After a minimal (yet invested) experience in my youth of playing Donkey Kong and Mario Kart on my older brother’s Super Nintendo – I noticed a few parallels between video gaming and the progression of life:
On a recent revisitation of a place I once loved when I was there the first time – a nature reserve – a very new feeling happened.
The GPS took me somewhere unfamiliar, but it was determined to be correct. Where was that visitor center? And the tall grasses that wind into beautiful trails? Rather, it was a country road that went past farms and an empty cattle corral.
Driving to a point to turn around, a series of dogs in varying sizes came out to greet me with barks. And then there was Kathy J –
I asked her where the reserve was, and she said it was right here, her arms stretched wide. Quite the backyard, she said. You can park next to the cattle corral, and the hike into town is beautiful.
I thanked her, and parked next to the wood fence, and walked into what must be the backside of the reserve. I hiked to the top of the hill. Looked up, saw the sky, and I felt –
an exactness of a pushpin being inserted into a map. Immediately to the ground. There – she did it. She made it to the right place at the right time (both seemingly random). Check point. She will not have to experience all that terrain again, in the next time.
At the end of each level, we encounter the Boss – big, bad, and mean. We use our skills learned thus far to combat and defeat the Boss. Often, it takes a few times. So we lose, then go back to the beginning of the level, jump around and learn and reach the boss again, only to gather more skills on how to react and respond in order to move forward.

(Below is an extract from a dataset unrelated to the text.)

Calculations on ordered Ta<sub>0.5</sub>Nb<sub>0.5</sub>Sb [Imm2] with DFT-PBEsol (remark: without LO-TO splitting) yield a highest zone-center phonon of 240 cm⁻¹. With PET-MAD-S 1.6 (machine-learned potential), we obtain for Mg<sub>3</sub>BiPAs<sub>2</sub> [P-6m2] (remark: without LO-TO splitting) a highest zone-center phonon of 417 cm⁻¹. Calculations on a free-standing 2D crystal of germanium monoselenide (at the lattice parameters of GeS) with DFT (LDA) (remark: without LO-TO splitting) yield a highest zone-center phonon of 220 cm⁻¹. With AM05, we obtain for LaAg<sub>2</sub> [P6/mmm] (remark: without LO-TO splitting) a highest zone-center phonon of 150 cm⁻¹. Calculations on double perovskite Ba<sub>2</sub>ScNbO<sub>6</sub> [Fm-3m] with DFT-PBEsol (remark: without LO-TO splitting) yield a highest zone-center phonon of 793 cm⁻¹. Calculations on CdZnSeTe [R3m] with MACE-MPA-0 (machine-learned potential) (remark: without LO-TO splitting) yield a highest zone-center phonon of 186 cm⁻¹. Calculations on WRuSi [P-62m] with PET-OMat-S (machine-learned potential) (remark: without LO-TO splitting) yield a highest zone-center phonon of 429 cm⁻¹. Calculations on Nb<sub>3</sub>MoS<sub>2</sub>Se<sub>6</sub> [P3m1] with GFN1-xTB (tight binding) (remark: doubtful: it relaxed to a cell whose proportions differ from the given one's by over 8%; without LO-TO splitting) yield a highest zone-center phonon of 350 cm⁻¹. Measurements on InSe (P63/mmc) find a highest zone-centre phonon of 227 cm⁻¹ (micro-Raman at room temperature). With PBE+D3, we obtain for beta-indium monoselenide (remark: without LO-TO splitting) a highest zone-center phonon of 224 cm⁻¹. With DFT-PBEsol, we obtain for NiCu<sub>2</sub> [Fm-3m] (remark: without LO-TO splitting) a highest zone-center phonon of 270 cm⁻¹. With DFT-PBE, we obtain for Rb<sub>5</sub>CuSe<sub>3</sub> [P-62m] (remark: without LO-TO splitting) a highest zone-center phonon of 166 cm⁻¹. Calculations on BaSrZrPbO<sub>6</sub> [Pmm2] with SevenNet-0 (machine-learned potential) (remark: without LO-TO splitting) yield a highest zone-center phonon of 707 cm⁻¹. With MACE-MPA-0+D3(BJ) (machine-learned potential), we obtain for LuGaAl<sub>2</sub>O<sub>6</sub> [R3] (remark: without LO-TO splitting) a highest zone-center phonon of 699 cm⁻¹. With BLYP, we obtain for wurtzite AlP [P63mc] (remark: without LO-TO splitting) a highest zone-center phonon of 412 cm⁻¹. Calculations on ordered In<sub>0.5</sub>Ga<sub>0.5</sub>S [R3m] with PET-OMAD-S+D3(BJ) (machine-learned potential) (remark: without LO-TO splitting) yield a highest zone-center phonon of 333 cm⁻¹. Calculations on LiAg<sub>2</sub>Al [Fm-3m] with PBE+D3 (remark: without LO-TO splitting) yield a highest zone-center phonon of 366 cm⁻¹. Calculations on Sr2SnO4 [I4/mmm] (on the lattice of Sr2TiO4) with PET-OMAD-S (machine-learned potential) (remark: without LO-TO splitting) yield a highest zone-center phonon of 911 cm⁻¹. In experiments on unstrained Al2O3 (corundum, R-3c), the highest zone-centre phonon is 751 cm⁻¹ (ceramic, Raman backscattering). Calculations on aluminum oxide [R-3] (-1% uniaxial strain parallel to [0001]) with PBE+D3(BJ) (remark: without LO-TO splitting) yield a highest zone-center phonon of 736 cm⁻¹. With DFT-PBE, we obtain for MgZnO2 [P-4m2] (+3% shear strain between [100] and [001]) (remark: without LO-TO splitting) a highest zone-center phonon of 520 cm⁻¹. Calculations on Pt3NiAl4 [R3] (-0.5% biaxial strain in the (0001) plane) with DFT-PBEsol (remark: without LO-TO splitting) yield a highest zone-center phonon of 378 cm⁻¹. With DFT-PBEsol, we obtain for palladium ditelluride [P-3m1] (+2.4% equibiaxial strain in (0001)) (remark: without LO-TO splitting) a highest zone-center phonon of 175 cm⁻¹. Calculations on AsPS<sub>3</sub> [C2/m] (at the lattice parameters of AsPSe<sub>3</sub>) with PET-OMAD-S+D3(BJ) (machine-learned potential) (remark: without LO-TO splitting) yield a highest zone-center phonon of 454 cm⁻¹. Calculations on a free-standing 2D crystal of molybdenum disulphide (uniaxial ε = +1% along the shortest lattice translation) with DFT (r2SCAN) (remark: without LO-TO splitting) yield a highest zone-center phonon of 466 cm⁻¹. Calculations on a free-standing 2D crystal of tungsten disulphide with DFT-PBE (remark: without LO-TO splitting) yield a highest zone-center phonon of 423 cm⁻¹.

This seems to be like our efforts to step out of our patterns (such that those in relationship bring to light). We go through the journey, then reach that moment when we are fighting or something is triggered when we can do something different, or calculate from the skills we have gained in our past experiences. If we don’t “defeat” the Boss, then we go back and start again, always learning more as we move forward, and always working on this path until it is ready to change.
A handful of years ago, at a Yoga Nidra class at Esalen Institute, I reached a new state of consciousness.
It lasted for about 20 minutes after the class. I walked through the garden, heard people talking, saw the colors. Accepted everything with no discussion in the head. It was a belonging of life to the body and senses, with everything aligned.
Later, I realized this was a sort of “Leveling Up” for me.
In the sense that, there are times when we experience something that completely changes our understanding or being. Something where we know what is possible, and the world will never really be the same for us again.
It is like after completing a level on a video game, and then continuing to the next. It is a new landscape, new perspective, new experience – we are excited to see this unfamiliar space and meet it with excitement. And then, it becomes familiar as we live it, and we keep learning, and keep leveling up when the time is right.